Wearables

Multi-function e-glasses track the brain, eyes and more

The prototype electronic glasses – there's currently no word on whether they may someday reach production
Adapted from ACS Applied Materials & Interfaces 2020, DOI: 10.1021/acsami.0c03110
The prototype electronic glasses – there's currently no word on whether they may someday reach production
Adapted from ACS Applied Materials & Interfaces 2020, DOI: 10.1021/acsami.0c03110

We've already seen electronic glasses that watch the wearer's diet and automatically change focus, among other things. An experimental new pair monitors the user's health, lets them control games, and switch to being sunglasses as needed.

The prototype eyewear was developed by a team led by Assoc. Prof. Suk-Won Hwang, from Korea University's KU-KIST Graduate School of Converging Science and Technology.

Featuring a 3D-printed frame, the "e-glasses" incorporate flexible electrodes located near the wearer's ears and eyes. The former sensors serve as an electroencephalogram (EEG), monitoring electrical activity in the brain, while the latter function as an electrooculogram (EOG), which tracks eye movements. Both types of data are wirelessly transmitted from the glasses for processing.

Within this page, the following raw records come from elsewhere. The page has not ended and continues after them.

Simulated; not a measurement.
{"material": "amorphous B₀.₈Dy₀.₂O₁.₅ on 4H-SiC", "family": "amorphous insulators on GaN and silicon carbide", "design": {"channel": "4H-SiC", "host": "B", "guest": "Dy", "share": 0.2, "nitrogen": 0}, "what": "one periodic stack of amorphous B₀.₈Dy₀.₂O₁.₅ and 4H-SiC(0001), with two interfaces", "formula": "Dy9B37C120H24O81Si120", "method": "Quenched from the melt with the learned potential PET-MAD, and partly relaxed in r²SCAN (our DFT code) with the channel's inner planes held. The barriers use this stack's line-up, HSE06 edges for the channel, and dielectric-dependent PBE0 edges for the vibrating glass. The channel is two mirrored halves, whose backs are capped with hydrogen and face each other across a gap.", "check_against_measurements": {"summary": "Barriers for holes were compared with 18 photoemission values from three groups, mostly of simple oxides on GaN. A change of insulator within one group's values was 0.63 eV off, against 1.03 eV for predicting no change, but among the metal oxides alone it was hardly better than predicting no change. Barriers for electrons failed the same check (1.6 eV off, no better than no change), and oxynitrides, the interface's own dipole and the other properties are unchecked.", "properties": {"barrier for holes": {"bar": "missed, with an error in a change of 0.63 eV, where 0.5 was allowed and predicting no change gives 1.03", "least_change_taken_as_resolved": "0.65 eV"}}, "failed": {"barrier for electrons": "an error in a change of 1.63 eV, against a bar of 0.50 and 1.60 for predicting no change"}}, "known_limit": "Against 12 measured cases on GaN and SiC, ten of this method's conduction edges were within about 0.8 eV, as often high as low. MgO's was about 3 eV too low, and that of an oxide of Al and Ti 1.5 eV too high. So a change in the barrier for electrons between insulators was no better than predicting none. Where our DFT code holds a lanthanide's 4f shell in the core, it uses pslibrary's PAW files with an added f projector. That projector was set by agreement with VASP, so a repeat in VASP isn't wholly independent.", "caveats": ["The learned potential treated Dy as Y. DFT has Dy with its 4f shell in the core, so the edges leave out any 4f levels.", "By our own rule, a cell is partly crystallised if its cations' strongest Bragg peak is over half a perfect crystal's. Glassy ones have 0.15 to 0.4 of it, and some lie between.", "The hybrid's gaps of these glasses can miss those of real films by about 2 eV either way. Silica's is 9.9 eV against a measured 8.9 (Afanas'ev and Stesmans, 2000), and MgO's barriers on GaN are 2.3 eV for holes and 0.1 for electrons, against a measured 1.2 and 2.8 (Supardan and colleagues, 2019)."], "quench_ps": 13.8, "partly_crystallised": false, "strongest_bragg_peak_of_the_cations": 0.133, "barriers_ev": {"electrons": 2.895, "holes": 2.485}, "r2scan_gap_at_one_k_point_ev": 1.913, "largest_force_left_ev_angstrom": 0.106, "structure_from_learned_potential": {"lattice_angstrom": [[9.228, 5.328, 0.0], [-9.228, 5.328, 0.0], [0.0, 0.0, 45.774]], "sites_fractional": [["Si", 0.0021, 0.502, 0.601], ["Si", 0.1622, 0.8323, 0.5984], ["Si", 0.9999, 0.0043, 0.5971], ["Si", 0.1582, 0.3255, 0.5993], ["Si", 0.3315, 0.667, 0.6012], ["Si", 0.3369, 0.172, 0.5977], ["Si", 0.4991, 0.4958, 0.5976], ["Si", 0.6651, 0.8324, 0.5995], ["Si", 0.4986, 0.9992, 0.5984], ["Si", 0.6669, 0.3319, 0.597], ["Si", 0.8367, 0.6696, 0.5974], ["Si", 0.8243, 0.1709, 0.5997], ["C", 0.1666, 0.6676, 0.5857], ["C", 0.33, 0.0001, 0.5859], ["C", 0.1674, 0.1676, 0.5842], ["C", 0.3286, 0.4966, 0.587], ["C", 0.498, 0.8303, 0.5853], ["C", 0.5022, 0.3338, 0.5833], ["C", 0.6665, 0.6656, 0.5856], ["C", 0.8308, 0.0036, 0.5861], ["C", 0.6628, 0.1656, 0.5833], ["C", 0.8356, 0.5017, 0.5855], ["C", 0.9992, 0.837, 0.5841], ["C", 0.9966, 0.3331, 0.586], ["Si", 0.1669, 0.6667, 0.5443], ["Si", 0.3327, 0.9998, 0.544], ["Si", 0.1669, 0.1671, 0.5433], ["Si", 0.3318, 0.4994, 0.5445], ["Si", 0.4993, 0.8324, 0.5442], ["Si", 0.5005, 0.3332, 0.5429], ["Si", 0.6665, 0.6664, 0.5438], ["Si", 0.8323, 0.0011, 0.5441], ["Si", 0.6662, 0.1662, 0.5431], ["Si", 0.8342, 0.5003, 0.5439], ["Si", 0.0001, 0.8341, 0.5431], ["Si", 0.9992, 0.3334, 0.5443], ["C", 0.1667, 0.5, 0.53], ["C", 0.3333, 0.8333, 0.53], ["C", 0.1667, 1.0, 0.53], ["C", 0.3333, 0.3333, 0.53], ["C", 0.5, 0.6667, 0.53], ["C", 0.5, 0.1667, 0.53], ["C", 0.6667, 0.5, 0.53], ["C", 0.8333, 0.8333, 0.53], ["C", 0.6667, 1.0, 0.53], ["C", 0.8333, 0.3333, 0.53], ["C", 0.0, 0.6667, 0.53], ["C", 0.0, 0.1667, 0.53], ["Si", 0.1667, 0.5, 0.4887], ["Si", 0.3333, 0.8333, 0.4887], ["Si", 0.1667, 1.0, 0.4887], ["Si", 0.3333, 0.3333, 0.4887], ["Si", 0.5, 0.6667, 0.4887], ["Si", 0.5, 0.1667, 0.4887], ["Si", 0.6667, 0.5, 0.4887], ["Si", 0.8333, 0.8333, 0.4887], ["Si", 0.6667, 1.0, 0.4887], ["Si", 0.8333, 0.3333, 0.4887], ["Si", 0.0, 0.6667, 0.4887], ["Si", 0.0, 0.1667, 0.4887], ["C", 0.1667, 0.6667, 0.4749], ["C", 0.3333, 0.0, 0.4749], ["C", 0.1667, 0.1667, 0.4749], ["C", 0.3333, 0.5, 0.4749], ["C", 0.5, 0.8333, 0.4749], ["C", 0.5, 0.3333, 0.4749], ["C", 0.6667, 0.6667, 0.4749], ["C", 0.8333, 0.0, 0.4749], ["C", 0.6667, 0.1667, 0.4749], ["C", 0.8333, 0.5, 0.4749], ["C", 0.0, 0.8333, 0.4749], ["C", 0.0, 0.3333, 0.4749], ["Si", 0.1667, 0.6667, 0.4337], ["Si", 0.3333, 0.0, 0.4337], ["Si", 0.1667, 0.1667, 0.4337], ["Si", 0.3333, 0.5, 0.4337], ["Si", 0.5, 0.8333, 0.4337], ["Si", 0.5, 0.3333, 0.4337], ["Si", 0.6667, 0.6667, 0.4337], ["Si", 0.8333, 0.0, 0.4337], ["Si", 0.6667, 0.1667, 0.4337], ["Si", 0.8333, 0.5, 0.4337], ["Si", 0.0, 0.8333, 0.4337], ["Si", 0.0, 0.3333, 0.4337], ["C", 1.0, 0.5, 0.42], ["C", 0.1667, 0.8333, 0.42], ["C", 0.0, 0.0, 0.42], ["C", 0.1667, 0.3333, 0.42], ["C", 0.3333, 0.6667, 0.42], ["C", 0.3333, 0.1667, 0.42], ["C", 0.5, 0.5, 0.42], ["C", 0.6667, 0.8333, 0.42], ["C", 0.5, 1.0, 0.42], ["C", 0.6667, 0.3333, 0.42], ["C", 0.8333, 0.6667, 0.42], ["C", 0.8333, 0.1667, 0.42], ["Si", 1.0, 0.5, 0.3787], ["Si", 0.1667, 0.8333, 0.3787], ["Si", 0.0, 0.0, 0.3787], ["Si", 0.1667, 0.3333, 0.3787], ["Si", 0.3333, 0.6667, 0.3787], ["Si", 0.3333, 0.1667, 0.3787], ["Si", 0.5, 0.5, 0.3787], ["Si", 0.6667, 0.8333, 0.3787], ["Si", 0.5, 1.0, 0.3787], ["Si", 0.6667, 0.3333, 0.3787], ["Si", 0.8333, 0.6667, 0.3787], ["Si", 0.8333, 0.1667, 0.3787], ["C", 0.1667, 0.6667, 0.3649], ["C", 0.3333, 0.0, 0.3649], ["C", 0.1667, 0.1667, 0.3649], ["C", 0.3333, 0.5, 0.3649], ["C", 0.5, 0.8333, 0.3649], ["C", 0.5, 0.3333, 0.3649], ["C", 0.6667, 0.6667, 0.3649], ["C", 0.8333, 0.0, 0.3649], ["C", 0.6667, 0.1667, 0.3649], ["C", 0.8333, 0.5, 0.3649], ["C", 0.0, 0.8333, 0.3649], ["C", 0.0, 0.3333, 0.3649], ["H", 0.1667, 0.6667, 0.3415], ["H", 0.3333, 0.0, 0.3415], ["H", 0.1667, 0.1667, 0.3415], ["H", 0.3333, 0.5, 0.3415], ["H", 0.5, 0.8333, 0.3415], ["H", 0.5, 0.3333, 0.3415], ["H", 0.6667, 0.6667, 0.3415], ["H", 0.8333, 0.0, 0.3415], ["H", 0.6667, 0.1667, 0.3415], ["H", 0.8333, 0.5, 0.3415], ["H", 0.0, 0.8333, 0.3415], ["H", 0.0, 0.3333, 0.3415], ["Si", 0.0023, 0.4958, 0.9994], ["Si", 0.1717, 0.8383, 0.9998], ["Si", 0.9968, 1.0, 0.0017], ["Si", 0.1664, 0.3267, 0.9981], ["Si", 0.3358, 0.6698, 0.999], ["Si", 0.3266, 0.1596, 0.0009], ["Si", 0.4989, 0.501, 0.007], ["Si", 0.6749, 0.8444, 0.9981], ["Si", 0.4943, 0.0045, 0.9986], ["Si", 0.6725, 0.3407, 0.9989], ["Si", 0.8355, 0.663, 0.9997], ["Si", 0.8345, 0.1646, 0.0017], ["C", 0.1676, 0.6671, 0.0126], ["C", 0.3331, 0.0009, 0.016], ["C", 0.1656, 0.1649, 0.0147], ["C", 0.3316, 0.4998, 0.0132], ["C", 0.5033, 0.8381, 0.0118], ["C", 0.4993, 0.3324, 0.0125], ["C", 0.6681, 0.6694, 0.012], ["C", 0.8333, 0.9998, 0.0163], ["C", 0.6663, 0.1703, 0.0122], ["C", 0.8373, 0.5002, 0.0142], ["C", 0.9994, 0.8317, 0.0129], ["C", 0.0033, 0.3324, 0.0138], ["Si", 0.1668, 0.667, 0.0543], ["Si", 0.333, 0.9997, 0.0557], ["Si", 0.1658, 0.166, 0.0553], ["Si", 0.3321, 0.4999, 0.0554], ["Si", 0.5009, 0.8351, 0.054], ["Si", 0.4998, 0.3323, 0.0553], ["Si", 0.6676, 0.6683, 0.0551], ["Si", 0.833, 0.0, 0.056], ["Si", 0.6664, 0.1674, 0.0543], ["Si", 0.8348, 0.4998, 0.055], ["Si", 0.0003, 0.8329, 0.0546], ["Si", 0.0008, 0.333, 0.0548], ["C", 0.1667, 0.5, 0.0686], ["C", 0.3333, 0.8333, 0.0686], ["C", 0.1667, 1.0, 0.0686], ["C", 0.3333, 0.3333, 0.0686], ["C", 0.5, 0.6667, 0.0686], ["C", 0.5, 0.1667, 0.0686], ["C", 0.6667, 0.5, 0.0686], ["C", 0.8333, 0.8333, 0.0686], ["C", 0.6667, 1.0, 0.0686], ["C", 0.8333, 0.3333, 0.0686], ["C", 0.0, 0.6667, 0.0686], ["C", 0.0, 0.1667, 0.0686], ["Si", 0.1667, 0.5, 0.11], ["Si", 0.3333, 0.8333, 0.11], ["Si", 0.1667, 1.0, 0.11], ["Si", 0.3333, 0.3333, 0.11], ["Si", 0.5, 0.6667, 0.11], ["Si", 0.5, 0.1667, 0.11], ["Si", 0.6667, 0.5, 0.11], ["Si", 0.8333, 0.8333, 0.11], ["Si", 0.6667, 1.0, 0.11], ["Si", 0.8333, 0.3333, 0.11], ["Si", 0.0, 0.6667, 0.11], ["Si", 0.0, 0.1667, 0.11], ["C", 0.1667, 0.6667, 0.1238], ["C", 0.3333, 0.0, 0.1238], ["C", 0.1667, 0.1667, 0.1238], ["C", 0.3333, 0.5, 0.1238], ["C", 0.5, 0.8333, 0.1238], ["C", 0.5, 0.3333, 0.1238], ["C", 0.6667, 0.6667, 0.1238], ["C", 0.8333, 0.0, 0.1238], ["C", 0.6667, 0.1667, 0.1238], ["C", 0.8333, 0.5, 0.1238], ["C", 0.0, 0.8333, 0.1238], ["C", 0.0, 0.3333, 0.1238], ["Si", 0.1667, 0.6667, 0.165], ["Si", 0.3333, 0.0, 0.165], ["Si", 0.1667, 0.1667, 0.165], ["Si", 0.3333, 0.5, 0.165], ["Si", 0.5, 0.8333, 0.165], ["Si", 0.5, 0.3333, 0.165], ["Si", 0.6667, 0.6667, 0.165], ["Si", 0.8333, 0.0, 0.165], ["Si", 0.6667, 0.1667, 0.165], ["Si", 0.8333, 0.5, 0.165], ["Si", 0.0, 0.8333, 0.165], ["Si", 0.0, 0.3333, 0.165], ["C", 1.0, 0.5, 0.1787], ["C", 0.1667, 0.8333, 0.1787], ["C", 0.0, 0.0, 0.1787], ["C", 0.1667, 0.3333, 0.1787], ["C", 0.3333, 0.6667, 0.1787], ["C", 0.3333, 0.1667, 0.1787], ["C", 0.5, 0.5, 0.1787], ["C", 0.6667, 0.8333, 0.1787], ["C", 0.5, 1.0, 0.1787], ["C", 0.6667, 0.3333, 0.1787], ["C", 0.8333, 0.6667, 0.1787], ["C", 0.8333, 0.1667, 0.1787], ["Si", 1.0, 0.5, 0.22], ["Si", 0.1667, 0.8333, 0.22], ["Si", 0.0, 0.0, 0.22], ["Si", 0.1667, 0.3333, 0.22], ["Si", 0.3333, 0.6667, 0.22], ["Si", 0.3333, 0.1667, 0.22], ["Si", 0.5, 0.5, 0.22], ["Si", 0.6667, 0.8333, 0.22], ["Si", 0.5, 1.0, 0.22], ["Si", 0.6667, 0.3333, 0.22], ["Si", 0.8333, 0.6667, 0.22], ["Si", 0.8333, 0.1667, 0.22], ["C", 0.1667, 0.6667, 0.2338], ["C", 0.3333, 0.0, 0.2338], ["C", 0.1667, 0.1667, 0.2338], ["C", 0.3333, 0.5, 0.2338], ["C", 0.5, 0.8333, 0.2338], ["C", 0.5, 0.3333, 0.2338], ["C", 0.6667, 0.6667, 0.2338], ["C", 0.8333, 0.0, 0.2338], ["C", 0.6667, 0.1667, 0.2338], ["C", 0.8333, 0.5, 0.2338], ["C", 0.0, 0.8333, 0.2338], ["C", 0.0, 0.3333, 0.2338], ["H", 0.1667, 0.6667, 0.2572], ["H", 0.3333, 0.0, 0.2572], ["H", 0.1667, 0.1667, 0.2572], ["H", 0.3333, 0.5, 0.2572], ["H", 0.5, 0.8333, 0.2572], ["H", 0.5, 0.3333, 0.2572], ["H", 0.6667, 0.6667, 0.2572], ["H", 0.8333, 0.0, 0.2572], ["H", 0.6667, 0.1667, 0.2572], ["H", 0.8333, 0.5, 0.2572], ["H", 0.0, 0.8333, 0.2572], ["H", 0.0, 0.3333, 0.2572], ["O", 0.9568, 0.7316, 0.9018], ["O", 0.1324, 0.8184, 0.6344], ["O", 0.3083, 0.7712, 0.6951], ["O", 0.6678, 0.8248, 0.6348], ["B", 0.0543, 0.15, 0.6485], ["O", 0.7525, 0.2831, 0.8724], ["O", 0.4915, 0.6002, 0.8684], ["O", 0.022, 0.5374, 0.7786], ["B", 0.758, 0.9904, 0.8425], ["O", 0.5044, 0.0025, 0.633], ["O", 0.7251, 0.1477, 0.9151], ["O", 0.372, 0.949, 0.8782], ["O", 0.7173, 0.8762, 0.9635], ["O", 0.3293, 0.6686, 0.637], ["B", 0.2214, 0.3769, 0.874], ["B", 0.5567, 0.1741, 0.802], ["Dy", 0.9326, 0.1138, 0.7782], ["B", 0.4691, 0.5654, 0.7026], ["B", 0.0023, 0.7579, 0.6484], ["B", 0.7576, 0.5075, 0.9492], ["B", 0.3381, 0.9089, 0.705], ["O", 0.7212, 0.6953, 0.7357], ["B", 0.7125, 0.2358, 0.6483], ["O", 0.9899, 0.7717, 0.6776], ["B", 0.9292, 0.6525, 0.7027], ["O", 0.2846, 0.2798, 0.721], ["O", 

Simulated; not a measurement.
{"material": "amorphous Zn₄₈Sn₃₅Ga₁₇ oxide", "nominal_atomic_percent": {"Ga": 6.98, "O": 58.93, "Sn": 14.37, "Zn": 19.71}, "how_its_cells_were_made": "The learned potential PET-MAD-S 1.6 cooled 6 melts of about 100 atoms (starting temperature 3300 to 3700 K) at 73 to 82 K/ps, with its pressure corrected to DFT's, to 45% of their starting temperature, and then to 300 K in a few ps. VASP, in r²SCAN+rVV10 without spin, then relaxed each glass's atoms and volume at 0 K. Springs kept the hot anions from pairing. So fast a quench leaves more disorder than a real glass has, and the composition may really crystallise or unmix.", "cell": "Number 1 of 6. One cell's values scatter about the glass's.", "atoms_in_the_cell": {"Ga": 6, "O": 56, "Sn": 14, "Zn": 19}, "structure": {"method": "A learned potential's quench, last relaxed in r²SCAN+rVV10 by our DFT code.", "cubic_cell_side_angstrom": 10.528, "positions_angstrom": {"Ga": [[0.1, 9.5, 6.7], [4.78, 8.58, 1.06], [0.74, 6.68, 0.03], [3.26, 10.14, 6.44], [0.89, 6.43, 7.39], [2.76, 8.25, 3.64]], "O": [[1.68, 2.32, 0.55], [3.11, 6.54, 4.12], [5.22, 7.02, 2.01], [4.01, 9.09, 4.87], [7.03, 4.26, 10.07], [9.79, 0.47, 1.55], [3.92, 0.34, 8.13], [7.88, 6.96, 8.08], [8.69, 7.11, 2.76], [9.6, 2.43, 3.84], [1.66, 5.13, 10.52], [7.15, 1.83, 1.88], [9.69, 10.21, 5.22], [3.63, 9.28, 2.34], [1.29, 0.94, 3.44], [1.76, 10.24, 9.82], [6.68, 1.48, 7.55], [10.23, 5.08, 7.68], [1.52, 3.07, 5.42], [0.49, 8.23, 0.98], [9.45, 2.19, 6.56], [7.61, 1.1, 9.9], [6.82, 7.19, 10.53], [7.04, 4.86, 2.35], [6.37, 9.24, 8.29], [2.23, 5.54, 6.44], [1.82, 3.6, 2.8], [7.36, 4.54, 7.31], [4.4, 1.49, 2.79], [1.83, 2.75, 8.43], [6.74, 9.49, 2.83], [6.56, 0.71, 4.79], [4.61, 4.17, 1.67], [5.74, 10.11, 0.47], [4.62, 1.97, 10.04], [4.56, 3.37, 7.21], [9.5, 6.03, 10.43], [0.3, 5.69, 3.68], [9.33, 3.19, 9.29], [5.37, 6.79, 7.01], [9.69, 10.03, 8.2], [3.83, 3.96, 4.51], [6.51, 3.34, 4.72], [4.87, 5.61, 9.51], [8.76, 5.54, 5.16], [8.6, 9.17, 0.02], [2.89, 8.44, 7.08], [7.96, 8.03, 5.23], [0.07, 7.7, 6.3], [1.46, 0.2, 6.39], [4.0, 1.07, 5.39], [9.63, 3.65, 1.46], [5.96, 6.29, 4.57], [4.12, 8.2, 9.93], [0.94, 8.5, 3.82], [1.05, 7.43, 8.89]], "Sn": [[7.19, 6.32, 6.2], [5.43, 4.65, 3.61], [5.64, 7.42, 8.86], [2.71, 1.4, 9.51], [5.78, 0.49, 9.08], [1.96, 4.87, 4.41], [5.58, 2.15, 6.05], [8.59, 5.11, 8.9], [0.32, 2.25, 2.15], [5.92, 5.53, 0.74], [9.84, 7.27, 4.46], [5.0, 10.38, 3.66], [7.67, 0.0, 1.15], [0.24, 1.47, 5.23]], "Zn": [[9.07, 5.01, 2.73], [0.47, 9.69, 2.41], [0.63, 3.68, 9.66], [5.67, 4.15, 8.5], [6.79, 7.51, 3.25], [8.26, 8.81, 8.59], [8.67, 7.47, 0.87], [5.26, 2.24, 1.29], [2.67, 3.62, 6.98], [10.49, 9.73, 10.19], [8.73, 1.55, 8.22], [9.24, 4.01, 6.22], [3.73, 7.0, 6.03], [2.54, 8.69, 8.96], [8.18, 2.88, 0.39], [2.71, 4.09, 1.15], [7.83, 9.91, 5.17], [7.72, 2.18, 3.71], [2.94, 2.16, 3.89]]}}, "density": {"method": "The volume that VASP's r²SCAN+rVV10 gave after the learned potential's quench.", "known_error": "It was 4% from the measured density (root mean square) in 45 oxide glasses and dense films.", "g_per_cm3": 6.0}, "thermal_conductivity": {"method": "Calculated by the harmonic theory of Allen and Feldman, in r²SCAN+rVV10 without spin, by our plane-wave PAW DFT code. That relaxed the cell's atoms again at its volume, to 0.003 eV/Å, and found its force constants by perturbation theory, at 500 eV and Γ. They were interpolated to 4×4×4 wavevectors, with the long-ranged forces of the Born charges. A mode's diffusivity sums its couplings to the others by the heat flux, and we gave that sum's delta function a Gaussian's standard deviation of 1.1 meV, which is four spacings of the lower half of the modes. The modes have Bose–Einstein statistics, and the structure is frozen at every temperature. Anharmonicity, the long free paths of sound waves, any electrons' heat and a film's interfaces are left out.", "known_error": "It usually reads low, and it failed its check on films. For about 55 bulk oxide glasses at room temperature, it gave a median 0.8 of the measured value, and 0.65 to 1.1 for eight in ten. About a quarter of those were measured as diffusivities, which we multiplied by our own heat capacities. For 19 oxide and nitride films the median was 0.8 too, but that range was 0.5 to 1.6, and it predicted the changes between one laboratory's films no better than assuming none. In–Zn and In–Ga–Zn oxides read 0.45 to 0.75, and no oxide of Hf or Zr could be checked. Other temperatures are nearly unchecked, and the cold values can be much lower still, as Si₃N₄'s was at 100 K.", "at_300_k_w_per_m_k": 0.794, "along_x_y_and_z_at_300_k_w_per_m_k": [0.767, 0.784, 0.83], "by_temperature_w_per_m_k": {"100 K": 0.454, "150 K": 0.592, "200 K": 0.685, "250 K": 0.749, "300 K": 0.794, "400 K": 0.849, "500 K": 0.879, "600 K": 0.897}}, "dielectric_response": {"method": "Perturbation theory in r²SCAN+rVV10 by our DFT code, on a shifted 2×2×2 mesh, with the ions' part from the harmonic modes at Γ. One soft mode can dominate that part in a cell.", "known_error": "These weren't themselves checked against measurements. In 356 oxide cells both constants were a median 2% above those of a method in VASP, whose static constant erred by about 25% against measured oxides. That one was 1.6 to 1.8 times too high for five of nine films with much La or Zr, and only 0.4 to 0.6 of the four highest measured constants, those of Nb₂O₅, SrTa₂O₆, LaLuO₃ and a bismuth borate.", "electronic_dielectric_constant": 4.09, "static_dielectric_constant": 15.1, "mean_born_charges_e": {"Ga": 2.92, "O": -2.04, "Sn": 3.93, "Zn": 2.19}}, "run_times": ["r²SCAN+rVV10 relaxation, perturbation theory with a field and Allen–Feldman sums in our DFT code (95 atoms): 597 s on 16 vCPUs (AMD EPYC)."]}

{"member": "SrO-ended SrVO₃(001)", "note": "Its cell has 16 Å², with an electrode strained by up to 4%. It has doubts on spin and a band edge that is pinned by carriers in the film (so its barrier there, field and screening length aren't the interface's own).", "r²SCAN+rVV10": -1.89, "PBEsol": -1.67, "LDA": -1.62, "RPBE": -1.73}, {"member": "TiC(001)", "note": "Its cell has 16 Å², with an electrode strained by up to 8%. It has doubts on a band edge that is pinned by carriers in the film (so its barrier there, field and screening length aren't the interface's own).", "r²SCAN+rVV10": -2.4, "PBEsol": -2.25, "LDA": -2.2, "RPBE": -2.29, "TASK": -2.8}, {"member": "TiN(001)", "note": "Its cell has 16 Å², with an electrode strained by up to 6%. It has doubts on a band edge that is pinned by carriers in the film (so its barrier there, field and screening length aren't the interface's own).", "r²SCAN+rVV10": -0.56, "PBEsol": -0.57, "LDA": -0.57, "RPBE": -0.56, "TASK": -0.59}, {"member": "V(001)", "note": "Its cell has 16 Å², with an electrode strained by up to 6%. It has doubts on a band edge that is pinned by carriers in the film (so its barrier there, field and screening length aren't the interface's own).", "r²SCAN+rVV10": -0.68, "PBEsol": -0.64, "LDA": -0.64, "RPBE": -0.66}, {"member": "VN(001)", "note": "Its cell has 16 Å², with an electrode strained by up to 3%. It has doubts on a band edge that is pinned by carriers in the film (so its barrier there, field and screening length aren't the interface's own).", "r²SCAN+rVV10": -0.32, "PBEsol": -0.31, "LDA": -0.32, "RPBE": -0.32}], "agreement": {"margin": 0.3, "all methods": {"on_each_member's_sign": {"agree": 21, "disagree": 0, "too_close_to_tell": 2}, "on_each_pair's_order": {"agree": 171, "disagree": 0, "too_close_to_tell": 82}}, "PBEsol against r²SCAN+rVV10":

In lab tests, the EEG was successfully used to record volunteers' alpha rhythms, which could in turn be used to monitor their health. The EOG data, on the other hand, allowed participants to play a brick-stacking video game simply by moving their eyes. Such a feature might conceivably find use in hands-free control of computers, or in assistive technologies designed for the physically challenged.

The e-glasses additionally have an ultraviolet light sensor on the side of one arm, which measures the intensity of incoming UV rays. When the sunlight gets bright enough, that sensor triggers a UV-blocking gel inside the lenses to get darker – thus temporarily turning the glasses into sunglasses.

That said, it should be noted that such electrochromic sunglasses are already commercially available.

Finally, the e-glasses also have an accelerometer in the same arm as the light sensor. It's able to track the user's posture and gait, and can detect when they fall down. This means that the glasses could be used in virtual reality systems, or to monitor people such as seniors, automatically sending alerts if mishaps are detected.

The technology is described in a paper that was recently published in the journal ACS Applied Materials & Interfaces.